On Jul 16, 2015, at 11:52 PM, Sebastian Weber <
sdw....@gmail.com> wrote:
>
> Hi!
>
> I have started to play with ADVI and I must say I am impressed by the speed, but I still need to check if I get garbage (on a first look everything looks ok). Now, a couple of questions (and if you answer with RT(F)M that's fine - justlet me know which document to read):
Other than the doc in the Stan manual and CmdStan manual (2.7.0 versions
of both of which are now available), you'll want to read Alp's
arXive paper for a deeper description of how it works:
http://arxiv.org/abs/1506.03431
> - A run with the default settings took 3h, a run with eta_agrad=0.05 (half of the default) took only 20 minutes. Is this normal? On what scale should I vary eta_agrad? I.e. try multiples or offsets (so 1/2^n or eta_agrad= 0.1, 0.09, 0.08 ...)
>
> - ADVI complained about diverging ELBO during the first 1000 iterations and the delta_ELBO_mean was in the thousands whereas the delta_ELBO_median was around or below 1. Do I need to worry now?
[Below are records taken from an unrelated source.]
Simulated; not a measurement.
{"formula": "Pt8Ga2As", "space_group": "P4/mmm", "property": "relaxed structure and formation energy", "method": {"name": "r²SCAN", "program": "our DFT code", "known_error": "On alloys and other crystals with few anions or none in our tests, it missed measured formation enthalpies by 0.05 eV per atom and volumes by 1.5% on average. Its competing phases and elements may have used any of our builds. Put on one zero, their energies agreed within 0.13 meV per atom in nine of ten, but about one magnetic run in fifty ended in another state."}, "notes": ["A learned potential took the relaxation's first steps, and DFT finished it. No distortion of lower symmetry was looked for, except any that an order of spins or orbitals brings, so the crystal may be unstable against one.", "The values with spin–orbit coupling rest on a further run, with no atom moved. All the others leave it out. In our tests on six compounds, our DFT code and VASP differed by 0.01 eV per atom on average in the coupling's effect on the formation energy.", "The hull is built from a list of measured and predicted phases of these elements, in the same method. Most of those were relaxed by a learned potential and then loosely by DFT, which in a few left the potential's cell as it was.", "In our tests the cohesive energies of 22 transition metals missed by 0.4 eV per atom on average, and a compound carries its elements' errors in proportion.", "The states at the Fermi level are averaged over about 0.1 eV.", "A label such as Pt1 counts that element's sites, in the structure's order.", "The formation energy is relative to fcc Pt, α-Ga and black As (not its usual form).", "Our list of phases has no other structure of this formula, so none was compared."], "values": {"formation_energy_eV_per_atom": -0.412, "energy_above_hull_meV_per_atom": 21, "cohesive_energy_eV_per_atom": 5.32, "band_gap_eV": 0.0, "states_at_fermi_level_per_eV_per_atom": 0.48, "unenhanced_sommerfeld_coefficient_mJ_per_K2_per_mol_of_atoms": 1.12, "density_g_per_cm3": 17.34, "volume_Å3_per_atom": 15.45, "magnetic_order": "none", "formation_energy_with_spin_orbit_eV_per_atom": -0.374, "band_gap_with_spin_orbit_eV": 0.0, "states_at_fermi_level_with_spin_orbit_per_eV_per_atom": 0.44, "dimensions_of_bonding": 3, "is_polar": false, "nearest_neighbours_Å": {"Pt–As": 2.54, "Pt–Ga": 2.76, "Pt–Pt": 2.76}, "neighbours": {"Pt1": "4 Ga at 2.76 Å and 8 Pt (4 at 2.76 and 4 at 2.78 Å) [cuboctahedron]", "Pt2": "8 Pt (4 at 2.76 and 4 at 2.77 Å) and 4 Ga at 2.78 Å [cuboctahedron]", "Pt3": "2 As at 2.54 Å, 7 Pt (2 at 2.77, 4 at 2.78 and 1 at 3.20 Å) and 2 Ga at 2.78 Å", "Ga": "12 Pt (4 at 2.76 and 8 at 2.78 Å) [cuboctahedron]", "As": "8 Pt at 2.54 Å [AsPt₈ cube]"}, "shortest_distances_of_other_pairs_Å": {"Ga–Ga": 3.87}, "lowest_mixture_of_other_formulas": [{"formula": "Pt3Ga", "space_group": "P4/mbm", "share_of_atoms": 0.727, "formation_energy_eV_per_atom": -0.48, "structure_is_from": "the Materials Project"}, {"formula": "Pt5As2", "space_group": "C2/c", "share_of_atoms": 0.239, "formation_energy_eV_per_atom": -0.269, "structure_is_by_analogy": true}, {"formula": "PtAs2", "space_group": "Pa-3", "share_of_atoms": 0.034, "formation_energy_eV_per_atom": -0.592, "structure_is_from": "the Materials Project"}], "energy_above_that_mixture_meV_per_atom": 21}, "structure": {"cell": {"a": 3.933, "c": 10.987}, "sites": [["Pt", "2e", 0, 0.5, 0.5], ["Pt", "2g", 0, 0, 0.3236], ["Pt", "4i", 0, 0.5, 0.1456], ["Ga", "2h", 0.5, 0.5, 0.3239], ["As", "1a", 0, 0, 0]], "relaxed_in": "r²SCAN", "before_relaxation": {"source": "a calculated one, made by putting other elements into a structure from the Materials Project or the Crystallography Open Database and relaxing it with the learned potential PET-OMat", "space_group": "P4/mmm", "cell": {"a": 3.965, "c": 11.074}, "sites": [["Pt", "2e", 0, 0.5, 0.5], ["Pt", "2g", 0, 0, 0.3242], ["Pt", "4i", 0, 0.5, 0.1449], ["Ga", "2h", 0.5, 0.5, 0.3229], ["As", "1a", 0, 0, 0]]}}, "notes_on_the_results": {"notes": ["The relaxed crystal is itself among the listed phases, one built by analogy with a form of Pt₈In₂As.", "No lower state came from starting with parallel or opposed spins."]}, "run_times": {"relaxation_and_ground_state": ["The learned potential PET-MAD, first guess at the structure, which DFT may not use (11 atoms): 22 s on 4 vCPUs (AMD EPYC).", "Our DFT code, r²SCAN single point, 10 runs (11 atoms): from 7 s (196 k-points, light settings) to 33 s (196 k-points, spin-polarised, light settings) on 4 vCPUs (AMD EPYC), summing to 2.7 min.", "Our DFT code, r²SCAN single point, 2 runs (22 atoms, spin-polarised, light settings): 18 s (98 k-points) and 24 s (100 k-points) on 16 vCPUs (AMD EPYC).", "Our DFT code, r²SCAN relaxation (11 atoms, 256 k-points, 5 steps): 9 s on 16 vCPUs (AMD EPYC).", "Our DFT code, r²SCAN single point with band energies (11 atoms, 256 k-points, bands at 126 k-points): 13 s on 16 vCPUs (AMD EPYC).", "Our DFT code, r²SCAN single point with density of states (11 atoms, 128 k-points, 1,024-point k-mesh for the density of states): 21 s on 4 vCPUs (AMD EPYC).", "Our DFT code, r²SCAN+SOC single point with density of states (11 atoms, 128 k-points, 1,024-point k-mesh for the density of states): 30 s on 16 vCPUs (AMD EPYC).", "Together these used 39 vCPU-minutes."]}}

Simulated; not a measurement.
{"formula": "Li3PrPm2Te6", "space_group": "C2/m", "property": "orbital make-up of the electronic states", "method": {"name": "r²SCAN+rVV10, with Löwdin's projections of the states", "program": "our DFT code", "known_error": "In our tests on 61 crystals, our DFT code and VASP agreed within 0.05 eV on a centre and 1 point on a share nine times in ten, but another choice of orbitals often changes a share by 10 to 60% of itself, and typically moves a centre by 0.1 eV, or by 0.3 for an early metal's d and 0.7 for a metal's p."}, "notes": ["Our DFT code projects the states on free atoms' orbitals, made orthogonal by Löwdin's method, and our own script averages over energy, so counts and shares are approximate.", "A shell's centre is the mean energy of the middle 80% of its filled states, over all its element's atoms, and its marks are the means around their 10% and 90% points. Its count includes its share of the bonds, so a formally empty shell has one too.", "Energies are from the valence-band top, and states are counted down to −17 eV. A shell may have gaps between its marks, so its centre is a mean and needn't be a level. Weight in a distant band can pull a mark far out, and the centre too.", "The shares of the highest filled and the lowest empty state are means over any states that are degenerate with them. Those within 0.3 eV can differ, since a flatter band nearby can outweigh that state.", "The rest of the states lies in shells that aren't named, such as most elements' outer s, or in no orbital, as between the atoms. Most metals' empty p shells aren't projected on, so their neighbours' counts and shares take in part of that weight.", "The d shells of Pr and Pm are wide enough to take in part of the neighbours' states, so their weight in the filled states can be too high.", "These states are calculated without spin–orbit coupling, which would split Te 5p.", "The remaining notes are on the crystal's structure and ground state.", "Pr and Pm are calculated as trivalent, with their 4f electrons held in the core, so those moments and levels are left out. Their PAW files are pslibrary's, regenerated with an added f projector that was set by agreement with VASP.", "Without spin–orbit coupling, a narrow gap in r²SCAN+rVV10 of a compound of Sb, Te, Hg or Tl can be too wide as well as too narrow.", "With spin–orbit coupling a gap in r²SCAN+rVV10 is usually too narrow, so it needn't be nearer the real one than the gap without.", "The ground state's values with spin–orbit coupling are our DFT code's without it, plus the changes that VASP finds in r²SCAN, since our DFT code can't add it with our PAW files that hold 4f electrons in the core."], "caution": "The crystal's structure or ground state is in some doubt; see the notes after the results.", "structure": {"cell": {"a": 7.675, "b": 13.297, "c": 7.505, "beta": 109.87}, "sites": [["Li", "2a", 0, 0, 0], ["Li", "4g", 0, 0.3337, 0], ["Pr", "2d", 0, 0.5, 0.5], ["Pm", "4h", 0, 0.1667, 0.5], ["Te", "4i", 0.2503, 0, 0.7621], ["Te", "8j", 0.2447, 0.1684, 0.2386]], "relaxed_in": "r²SCAN+rVV10", "starting_structure": "a calculated one from the Alexandria database"}, "values": {"filled_shells": {"Pr 5d": {"electrons_per_atom": 1.9, "centre_eV": null, "lower_mark_eV": null, "upper_mark_eV": -1.2}, "Pm 5d": {"electrons_per_atom": 1.9, "centre_eV": null, "lower_mark_eV": null, "upper_mark_eV": -1.2}, "Te 5s": {"electrons_per_atom": 1.7, "centre_eV": -10.36, "lower_mark_eV": -10.7, "upper_mark_eV": -9.5}, "Te 5p": {"electrons_per_atom": 4.8, "centre_eV": -1.94, "lower_mark_eV": -3.2, "upper_mark_eV": -0.8}}, "shares_within_0.3_eV_of_the_valence_band_top_percent": {"Te 5p": 95, "Pm 5d": 2, "Pr 5d": 1, "the rest": 2}, "shares_within_0.3_eV_of_the_conduction_band_bottom_percent": {"Pm 5d": 53, "Pr 5d": 29, "Te 5p": 10, "the rest": 7}, "shares_of_the_highest_filled_state_percent": {"Te 5p": 97, "the rest": 3}, "shares_of_the_lowest_empty_state_percent": {"Pm 5d": 55, "Pr 5d": 31, "Te 5p": 7, "the rest": 7}}, "ground_state": {"method": "r²SCAN+rVV10", "program": "our DFT code", "energy_above_hull_meV_per_atom": 1, "magnetic_order_without_4f_moments": "none"}, "notes_on_the_results": {"notes": ["Part of Pr 5d lies far down, among the s bands, which pull its lower mark down to −8.3 eV, and can pull its centre too, which comes out at −2.55 eV, so neither is given as a value.", "Part of Pm 5d lies far down, among the s bands, which pull its lower mark down to −8.3 eV, and can pull its centre too, which comes out at −2.56 eV, so neither is given as a value.", "The remaining notes are on the crystal's structure and ground state.", "The ground state's band edges weren't searched for again with spin–orbit coupling, so its gap with that may be too wide."]}, "run_times": {"this_property": ["Our DFT code, r²SCAN+rVV10 single point with density of states (12 atoms, 4×4×4 k-mesh, 648-point k-mesh for the density of states): 58 s on 16 vCPUs (Intel Xeon)."]}}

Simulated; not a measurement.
{"formula": "RbCeVO5", "space_group": "C2/c", "property": "relaxed structure and formation energy", "method": {"name": "r²SCAN", "program": "dft", "known_error": "On oxides and halides in our tests, it missed measured formation enthalpies by 0.07 eV per atom and volumes by 1% on average. Its competing phases and elements may have used any of our builds. Put on one zero, their energies agreed within 0.13 meV per atom in nine of ten, but about one magnetic run in fifty ended in another state."}, "notes": ["A learned potential took the relaxation's first steps, and DFT finished it. No distortion of lower symmetry was looked for, except any that an order of spins or orbitals brings, so the crystal may be unstable against one.", "The hull is built from a list of measured and predicted phases of these elements, in the same method. Most of those were relaxed by a learned potential and then loosely by DFT, which in a few left the potential's cell as it was.", "In our tests the cohesive energies of 22 transition metals missed by 0.4 eV per atom on average, and a compound carries its elements' errors in proportion.", "A label such as O1 counts that element's sites, in the structure's order.", "The formation energy is relative to bcc Rb, fcc Ce, bcc V and O₂ molecules.", "Our list of phases has no other structure of this formula, so none was compared.", "In our tests on thirteen oxides of pentavalent V, the gap in r²SCAN was from 13% narrower than the measured one to 30% wider, and more often wider."], "values": {"formation_energy_eV_per_atom": -2.928, "energy_above_hull_meV_per_atom": 55, "cohesive_energy_eV_per_atom": 5.88, "band_gap_eV": 2.28, "gap_is_direct": true, "least_direct_gap_eV": 2.28, "density_g_per_cm3": 4.27, "volume_Å3_per_atom": 17.31, "magnetic_order": "none", "dimensions_of_bonding": 3, "is_polar": false, "nearest_neighbours_Å": {"V–O": 1.71, "Ce–O": 2.1, "Rb–O": 2.75}, "neighbours": {"Rb": "9 O (7 at 2.75 to 3.03 and 2 at 3.72 Å) and 1 V at 3.56 Å [2 more O at 3.94 Å]", "Ce": "6 O (2 at 2.10, 2 at 2.34 and 2 at 2.37 Å) [CeO₆ octahedron, uneven bonds, angles 83 to 97°]", "V": "4 O (2 at 1.71 and 2 at 1.73 Å) [VO₄ tetrahedron]", "O1": "2 Ce at 2.10 Å (144° apart) and 1 Rb at 2.75 Å", "O2": "1 V at 1.73 Å, 1 Ce at 2.34 Å and 2 Rb at 2.91 and 3.03 Å", "O3": "1 V at 1.71 Å, 1 Ce at 2.37 Å and 2 Rb at 2.88 and 3.72 Å"}, "shortest_distances_of_other_pairs_Å": {"Ce–V": 3.72, "Rb–Ce": 3.85, "Ce–Ce": 3.99}, "lowest_mixture_of_other_formulas": [{"formula": "RbVO3", "space_group": "Pbcm", "share_of_atoms": 0.625, "formation_energy_eV_per_atom": -2.543, "structure_is_from": "the Materials Project"}, {"formula": "CeO2", "space_group": "Fm-3m", "share_of_atoms": 0.375, "formation_energy_eV_per_atom": -3.718, "structure_is_from": "the Materials Project"}], "energy_above_that_mixture_meV_per_atom": 55}, "structure": {"cell": {"a": 7.532, "b": 10.091, "c": 7.979, "beta": 114.03}, "sites": [["Rb", "4e", 0, 0.3359, 0.25], ["Ce", "4a", 0, 0, 0], ["V", "4e", 0, 0.6884, 0.25], ["O", "4e", 0, 0.0635, 0.25], ["O", "8f", 0.0848, 0.2128, 0.6218], ["O", "8f", 0.1811, 0.413, 0.8912]], "relaxed_in": "r²SCAN", "before_relaxation": {"source": "a calculated one from the Alexandria database", "space_group": "C2/c", "cell": {"a": 7.655, "b": 10.185, "c": 8.082, "beta": 114.19}, "sites": [["Rb", "4e", 0, 0.3342, 0.25], ["Ce", "4a", 0, 0, 0], ["V", "4e", 0, 0.6877, 0.25], ["O", "4e", 0, 0.0609, 0.25], ["O", "8f", 0.0818, 0.2124, 0.6187], ["O", "8f", 0.1835, 0.4151, 0.8893]]}}, "notes_on_the_results": {"notes": ["Through its 6 O, Ce shares corners with 2 Ce (Ce–O–Ce 144°) and 4 V. Through its 4 O, V shares corners with 4 Ce. That count leaves out Rb.", "No moments survive from a start with parallel spins.", "The band gap is direct, at the zone-boundary point k = (0, 1, 0). Here k is in the reciprocal axes of the conventional cell."]}, "run_times": {"relaxation_and_ground_state": ["The learned potential PET-OMat, first guess at the structure, which DFT may not use (16 atoms): 12 s on 4 vCPUs (AMD EPYC).", "r²SCAN single point (16 atoms, 36 k-points, spin-polarised): 12 s on 4 vCPUs (AMD EPYC).", "r²SCAN single point (16 atoms, 150 k-points): 21 s on 16 vCPUs (Intel Xeon).", "r²SCAN relaxation (16 atoms, 36 k-points, 5 steps): 10 s on 16 vCPUs (Intel Xeon).", "r²SCAN single point with band energies (16 atoms, 36 k-points, bands at 84 k-points): 11 s on 16 vCPUs (Intel Xeon).", "r²SCAN single point with band energies (16 atoms, 36 k-points, bands at 28 k-points): 21 s on 4 vCPUs (Intel Xeon).", "Together these used 14 vCPU-minutes."]}}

These first two, Dustin or Alp are going to have to tackle.
> - For which type of problems does ADVI work well and which ones not?
It's labeled "experimental" exactly because we don't know
under what conditions it'll work well or how best to tune it.
So all these data points are super helpful.
> - Is the resulting CSV a dump of MCMC-like samples? So can I use it in the usual way?
As to the draws, those are from the variational approximation,
as explained in the paper. But they're meant to be usable in
the same way as the MCMC output. So if everything's done right,
you should be able to read them in just like MCMC output.
I think the plan is to perhaps do some importance weighting
in the future to make expectation calculations closer to the
true posterior, but I'm not 100% sure.
> - Does Rhat mean anything? What else do I need to check for non-convergence?
The Rhat won't mean anything --- it should have n_eff close to the
number of iterations because it's using pure Monte Carlo (not Markov chain)
draws.
> - Can read_stan_csv from rstan read in these csv files or should I read these in with R and skip over the first 1000 warmups?
If everything's coded correctly, it should be. I haven't tried it.
> I am still evaluating, but just let me say that ADVI crunched an ODE problem which takes almost 3 days per chain in just 20-30 minutes !!! If the result is any usable then this is just awesome!
This is really exciting news. Thanks again for trying this out. I
can see a whole stream of PK/PD publications coming out of this if
it really is that great. Do you have an estimate of how long NONMEM
would take to fit a similar problem?
- Bob